Richard Lyon/NASA Goddard Space Flight Center
The direct detection and spectroscopic characterization of exoplanets in our local neighborhood requires starlight to be suppressed relative to the planet at small angular separations. The only known internal coronagraph capable of achieving high contrast imaging with either filled, segmented and sparse/dilute aperture telescopes systems is a visible nulling coronagraph (VNC). Herein we propose to leverage our past and ongoing work, coupled with the lessons learned on the Vacuum Nuller Testbed (VNT), to complete the development of a compact achromatic visible nulling coronagraph engineering test unit (ETU) and utilize this ETU to advance the VNC technology from its current NASA technology readiness level (TRL) of 4 to TRL-5. The VNT currently achieves a contrast of > 108 at an inner working angle of 2 λ/D through the use of a hex-packed MEMS based DM and adaptive wavefront and amplitude control using both interferometer outputs. The VNC approach has a net advantage in terms of wavefront and amplitude control in that for a given target star the control bandwidth is independent of the state of the errors of the telescope plus instrument.
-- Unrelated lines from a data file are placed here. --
DFT results

## hydroxylated (101) face of α-cristobalite (SiO2) bearing 4.9 Q³ silanols per nm², etch step (*O)3Ti(OH) + HCl(g) → (*O)3TiCl + H2O(g) (HCl replacing OH; Ti in place of the reacting Si atom), supercell cross-section 1.63 nm²
r²SCAN+rVV10 results
remark: this method missed its lab check on barriers; a higher saddle may lie on the way; the saddle covers only a later part of the step; the saddle covers only part of the step
reverse barrier (from the adsorbed products): 0.25 eV

## regular O site near the interface between amorphous InGaZnO4 and amorphous SiO2 on top of it, 2.2 Å into the amorphous InGaZnO4 from interface 2, total charge +1, reaction: O-H → H on another O, sought towards the channel's middle
r2SCAN meta-GGA results
remark: one path at one site in one model; the products have a lower arrangement; not checked against measurements
reverse barrier: 0.45 eV
reaction energy (final less initial state): 0.20 eV

## Si dangling orbital (•Si≡Ge2O) in the near-interface region of HfO2/SiO2 on (001)-oriented Si0.75Ge0.25 strained to the Si lattice, 0.4 Å into the Si0.75Ge0.25 from interface 4, the lower (001) face of Si0.75Ge0.25 against SiO2, total charge 0, reaction: Si• + NH3 → Si-NH2 + H
RPBE results
remark: one path at one site in one model; the bonds that change differ from those named; the end was held apart, and is no minimum; the released atom ends up bonded, not free; a doubtful saddle; no saddle lies above both ends; not checked against measurements
reverse barrier: 0.00 eV

## chlorinated α-Al2O3(0001) (terminal Cl: 5.1 nm⁻², bridging OH: 5.1 nm⁻²), etch step *AlCl + *O + HF(g) + H2O(g) → *AlCl-F + *O-H + H2O(g) (HF splitting its H-F bond over AlCl and O, with H2O as the proton's relay), supercell cross-section 1.37 nm²
HSE06-D3(BJ)//r²SCAN+rVV10 results
remark: not checked against measurements; a barrierless path may exist; a higher saddle may lie on the way; the saddle covers only a later part of the step; the saddle covers only part of the step
reverse barrier (from the adsorbed products): 0.60 eV

## Si2N2O on Si(001), Si dangling bond (backed by three Si, a centre of the Pb family) near the interface, 0.8 Å into the Si from interface 1, total charge 0, reaction: Si• + H2 → Si-H + H
r²SCAN+rVV10 results
remark: one path at one site in one model; the released atom ends up bonded, not free; an end point may not be fully relaxed; more than one step, with one saddle converged; the products have a lower arrangement; the same calculation in HSE06 missed its lab check
reverse barrier: 0.68 eV

## β-Si3N4(0001) terminated with 6.0 NH2/nm² and 6.0 NH/nm², etch step (*N)2SiF2 + H(g) → (*N)SiF2• + *NH (H• breaking the Si-N back bond, from the N side; once the site has reacted with 1 HF; the site also has a dative bond to *NH2), 1.50 nm^2 surface supercell
r²SCAN+rVV10 results
remark: this method missed its lab check on barriers; its electronic state is in doubt; semilocal DFT tends to lower or remove radicals' barriers
reverse barrier: 0.49 eV

## H-terminated Si(001)-2×1 (except at the reaction site), reaction SnH3* + H* → SnH2* + H2(g) (elimination from an adsorbed fragment; the group's H leaves with the other site's H) at the two atoms of one dimer (Ge-SnH3 and Ge-H), slab area 2.36 nm² per cell
HSE06-D3(BJ)//r²SCAN+rVV10 with a ωB97M-V cluster correction results
remark: not checked against measurements; the path's product lies well above the lowest
reverse barrier (from the adsorbed products): 0.16 eV
overall barrier (largest rise from any state to a later one, desorption included): 1.90 eV

## a regular Ge-Ge bond near the interface of GeO2 on Ge(001), 1.1 Å into the Ge from interface 1, total charge +1, reaction: Ge-H-Ge → Ge-Ge + H on a nearby anion
HISS results
remark: one path at one site in one model; more than one step, with one saddle converged; the products have a lower arrangement; not checked against measurements
reverse barrier: 1.62 eV

## otherwise H-covered Si(001)-2×1, reaction BH2* + H* → BH* + H2(g) (elimination from an adsorbed fragment; the group's H leaves with the other site's H) at the two atoms of one dimer (Si-BH2 and Si-H), 2.36 nm² cell
ωB97M-V//r²SCAN+rVV10 results
remark: not checked against measurements; the path's product lies well above the lowest
reverse barrier (from the adsorbed products): 0.82 eV

## a Si dangling bond (backed by three Si) near the interface of HfO2 on Si(001), 0.6 Å into the Si from interface 1, the upper (001) face of Si against HfO2, total charge +1, reaction: among the atoms of Si-H + H on an anion, a step that breaks Si-H and O-H and forms Si-H and O-H
HISS results
remark: one path at one site in one model; a more direct path may be much lower; the end differs between HSE06 and r2SCAN; the same calculation in HSE06 missed its lab check
reverse barrier: 1.54 eV

## Re(0001) with 5.7 Cl per nm² on its terrace, etch step *ReCl4 + *Cl → ReCl5(g) (the Re is an adatom, and takes Cl from the terrace), 1.05 nm² cell
r²SCAN+rVV10 results
remark: not checked against measurements; a structure isn't fully relaxed; the saddle may be that of another motion
reverse barrier (from the adsorbed products): 0.20 eV

## dangling bond of N3≡Ga• type near the Al0.25Ga0.75N(0001)/Al2O3 interface, 0.9 Å into the Al0.25Ga0.75N from interface 1, the Ga face, (0001), of Al0.25Ga0.75N against Al2O3, total charge 0, reaction: Ga-H + H2O → Ga-OH + H2
r²SCAN+rVV10 results
remark: one path at one site in one model; the products have a lower arrangement; not checked against measurements
reverse barrier: 0.80 eV
reaction energy (final less initial state): -0.03 eV

## threefold-coordinated C atom with one dangling bond and three Si neighbours, near the interface between SiO2 and the polar (0001) and (000-1) faces of 4H-SiC (model no. 3), 0.8 Å into the 4H-SiC from interface 2, the C face, (000-1), of 4H-SiC against SiO2, total charge +1, reaction: C-H → bare C + H in a nearby bond
HISS results
remark: one path at one site in one model; the bonds that change differ from those named; the same calculation in HSE06 missed its lab check
reverse barrier: 0.97 eV

## bare bixbyite In2O3(111), reaction Hf(NMe2)4 → Hf(NMe2)3* + NMe2* (dissociative adsorption), periodic surface cell, 1.78 nm²
HSE06-D3(BJ)//r²SCAN+rVV10 results
remark: r2SCAN+rVV10 missed its lab check on barriers; a higher saddle may lie on the way; charge probably enters the slab's conduction band, so it's sensitive to the k-mesh and method; the saddle covers only a later part of the step
reverse barrier: 1.06 eV

## regular O site near the interface between amorphous InGaZnO4 and amorphous HfO2 on top of it, 4.0 Å into the amorphous InGaZnO4 from interface 1, total charge +1, reaction: O-H → H on another O, sought towards the channel's middle
r2SCAN meta-GGA results
remark: one path at one site in one model; may include a change elsewhere in the stack; not checked against measurements
reverse barrier: 0.70 eV

## an O vacancy near the interface of amorphous HfO2 on amorphous In2O3, 0.3 Å into the amorphous In2O3 from interface 2, total charge 0, reaction: the O vacancy + H2 → 2 H on its cations
r2SCAN meta-GGA results
remark: one path at one site in one model; an end point may not be fully relaxed; not checked against measurements
reverse barrier: 0.77 eV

This is due to the VNC being an interferometer, but such that the sum of the interferometric output photon counts is constant for a given source, and the outputs have a coherent amplitude and wavefront relationship between them which allows for robust yet simple sensing and control at high bandwidth (15 Hz or higher). This has the net effect of relaxing the stability tolerances on the optical telescope to manageable levels as compared to approaches with increasingly longer integrations that levy excessive stability requirements on the large optical telescope element (OTE).
We propose to complete the development of an engineering test unit known as compact achromatic visible nulling coronagraph and to environmentally test this unit to achieve a NASA technology readiness level of 5.